## Description of the task
An exact reprint of all the records is the expected answer.

___ Records for the exercise

Computed values

Crystal	Symmetry	Case	Functional	Remark	Highest zone-center phonon frequency [cm⁻¹]	expt.
rock-salt TiN	Fm-3m	+1.5% biaxial strain in the (001) plane	PET-OMAD-S (machine-learned potential)	without LO-TO splitting	549	-
HgCdTe2	No. 156	-3% uniaxial deformation along [11-20]	LDA	without LO-TO splitting	155	-
fluorite TiO2	-	-	PBE	without LO-TO splitting	561	TiO2 (rutile, P42/mnm): highest zone-centre phonon 826 cm⁻¹ (Raman)
TaLuO4	No. 115	-	PBE	without LO-TO splitting	638	-
RuReV2	No. 225	constrained to the Ta2ReRu lattice	PBE	without LO-TO splitting	167	-
FeZrBa2O6	No. 225	-	MACE-MPA-0 (machine-learned potential)	without LO-TO splitting	624	-
WGe2	I4/mmm	-	CHGNet 0.3.0 (machine-learned potential)	without LO-TO splitting	200	-
HgZnSeTe	No. 25	biaxial ε∥ = +0.5%, (100) plane	SevenNet-0 (machine-learned potential)	without LO-TO splitting	157	-
Sc3InN4	P4/mmm	-	r2SCAN	without LO-TO splitting	630	-
Zn4SSeTe2	P3m1	-	PBE	without LO-TO splitting	291	-
wurtzite GaN	P63mc	-	PET-OMat-S (machine-learned potential)	without LO-TO splitting	669	highest zone-centre phonon 692 cm⁻¹ (300 K, inelastic x-ray scattering)
Cd2AsI	-	2D form, constrained to the Cd2AsBr lattice	PET-OMat-S (machine-learned potential)	without LO-TO splitting	203	-
MoWN2	No. 25	-	MACE-MPA-0 (machine-learned potential)	without LO-TO splitting	631	-
4H-Ge	No. 194	sheared by +3.38% between the [1-100] and [0001] axes	Tersoff (force field)	without LO-TO splitting	337	unstrained Ge (Fd-3m): highest zone-centre phonon 301 cm⁻¹ (Raman spectroscopy)
AlPtCo	No. 216	-	PBEsol	without LO-TO splitting	293	-
ZB GaAs	-	-	WC	without LO-TO splitting	268	highest zone-centre phonon 267.5 cm⁻¹ (zone-centre TO phonon)
MoW2Si6	No. 21	pressurized to 5 GPa	PBEsol	without LO-TO splitting	435	-
L12 PdNi3	No. 221	-	PBEsol	without LO-TO splitting	276	-
GeSiN2O	Cc	+2% uniaxial strain along [010], other dimensions held	PBEsol	without LO-TO splitting	982	-
cubic BaZrO3	Pm-3m	-1.5% biaxial strain in the (001) plane	PBE	without LO-TO splitting	514	unstrained BaZrO3 (cubic perovskite, Pm-3m): highest zone-centre phonon 516 cm⁻¹ (single crystal, infrared reflectivity with Kramers-Kronig analysis)
SnBaCs2Br5Cl	No. 38	-	MACE-MPA-0 (machine-learned potential)	without LO-TO splitting	197	-
Mg2CdZnSe4	Pm	+1% uniaxial strain along [100]	PET-MAD-S 1.6 (machine-learned potential)	without LO-TO splitting	295	-
BN	No. 42	-2% uniaxial deformation along [001]	GFN1-xTB (tight binding)	without LO-TO splitting	1312	unstrained BN (hexagonal, AA' stacking, P63/mmc): highest zone-centre phonon 1367 cm⁻¹ (infrared spectroscopy)
SnHfS4	No. 115	-	MACE-MPA-0 (machine-learned potential)	without LO-TO splitting	302	-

______

## Problem solution
Computed values

Crystal	Symmetry	Case	Functional	Remark	Highest zone-center phonon frequency [cm⁻¹]	expt.
rock-salt TiN	Fm-3m	+1.5% biaxial strain in the (001) plane	PET-OMAD-S (machine-learned potential)	without LO-TO splitting	549	-
HgCdTe2	No. 156	-3% uniaxial deformation along [11-20]	LDA	without LO-TO splitting	155	-
fluorite TiO2	-	-	PBE	without LO-TO splitting	561	TiO2 (rutile, P42/mnm): highest zone-centre phonon 826 cm⁻¹ (Raman)
TaLuO4	No. 115	-	PBE	without LO-TO splitting	638	-
RuReV2	No. 225	constrained to the Ta2ReRu lattice	PBE	without LO-TO splitting	167	-
FeZrBa2O6	No. 225	-	MACE-MPA-0 (machine-learned potential)	without LO-TO splitting	624	-
WGe2	I4/mmm	-	CHGNet 0.3.0 (machine-learned potential)	without LO-TO splitting	200	-
HgZnSeTe	No. 25	biaxial ε∥ = +0.5%, (100) plane	SevenNet-0 (machine-learned potential)	without LO-TO splitting	157	-
Sc3InN4	P4/mmm	-	r2SCAN	without LO-TO splitting	630	-
Zn4SSeTe2	P3m1	-	PBE	without LO-TO splitting	291	-
wurtzite GaN	P63mc	-	PET-OMat-S (machine-learned potential)	without LO-TO splitting	669	highest zone-centre phonon 692 cm⁻¹ (300 K, inelastic x-ray scattering)
Cd2AsI	-	2D form, constrained to the Cd2AsBr lattice	PET-OMat-S (machine-learned potential)	without LO-TO splitting	203	-
MoWN2	No. 25	-	MACE-MPA-0 (machine-learned potential)	without LO-TO splitting	631	-
4H-Ge	No. 194	sheared by +3.38% between the [1-100] and [0001] axes	Tersoff (force field)	without LO-TO splitting	337	unstrained Ge (Fd-3m): highest zone-centre phonon 301 cm⁻¹ (Raman spectroscopy)
AlPtCo	No. 216	-	PBEsol	without LO-TO splitting	293	-
ZB GaAs	-	-	WC	without LO-TO splitting	268	highest zone-centre phonon 267.5 cm⁻¹ (zone-centre TO phonon)
MoW2Si6	No. 21	pressurized to 5 GPa	PBEsol	without LO-TO splitting	435	-
L12 PdNi3	No. 221	-	PBEsol	without LO-TO splitting	276	-
GeSiN2O	Cc	+2% uniaxial strain along [010], other dimensions held	PBEsol	without LO-TO splitting	982	-
cubic BaZrO3	Pm-3m	-1.5% biaxial strain in the (001) plane	PBE	without LO-TO splitting	514	unstrained BaZrO3 (cubic perovskite, Pm-3m): highest zone-centre phonon 516 cm⁻¹ (single crystal, infrared reflectivity with Kramers-Kronig analysis)
SnBaCs2Br5Cl	No. 38	-	MACE-MPA-0 (machine-learned potential)	without LO-TO splitting	197	-
Mg2CdZnSe4	Pm	+1% uniaxial strain along [100]	PET-MAD-S 1.6 (machine-learned potential)	without LO-TO splitting	295	-
BN	No. 42	-2% uniaxial deformation along [001]	GFN1-xTB (tight binding)	without LO-TO splitting	1312	unstrained BN (hexagonal, AA' stacking, P63/mmc): highest zone-centre phonon 1367 cm⁻¹ (infrared spectroscopy)
SnHfS4	No. 115	-	MACE-MPA-0 (machine-learned potential)	without LO-TO splitting	302	-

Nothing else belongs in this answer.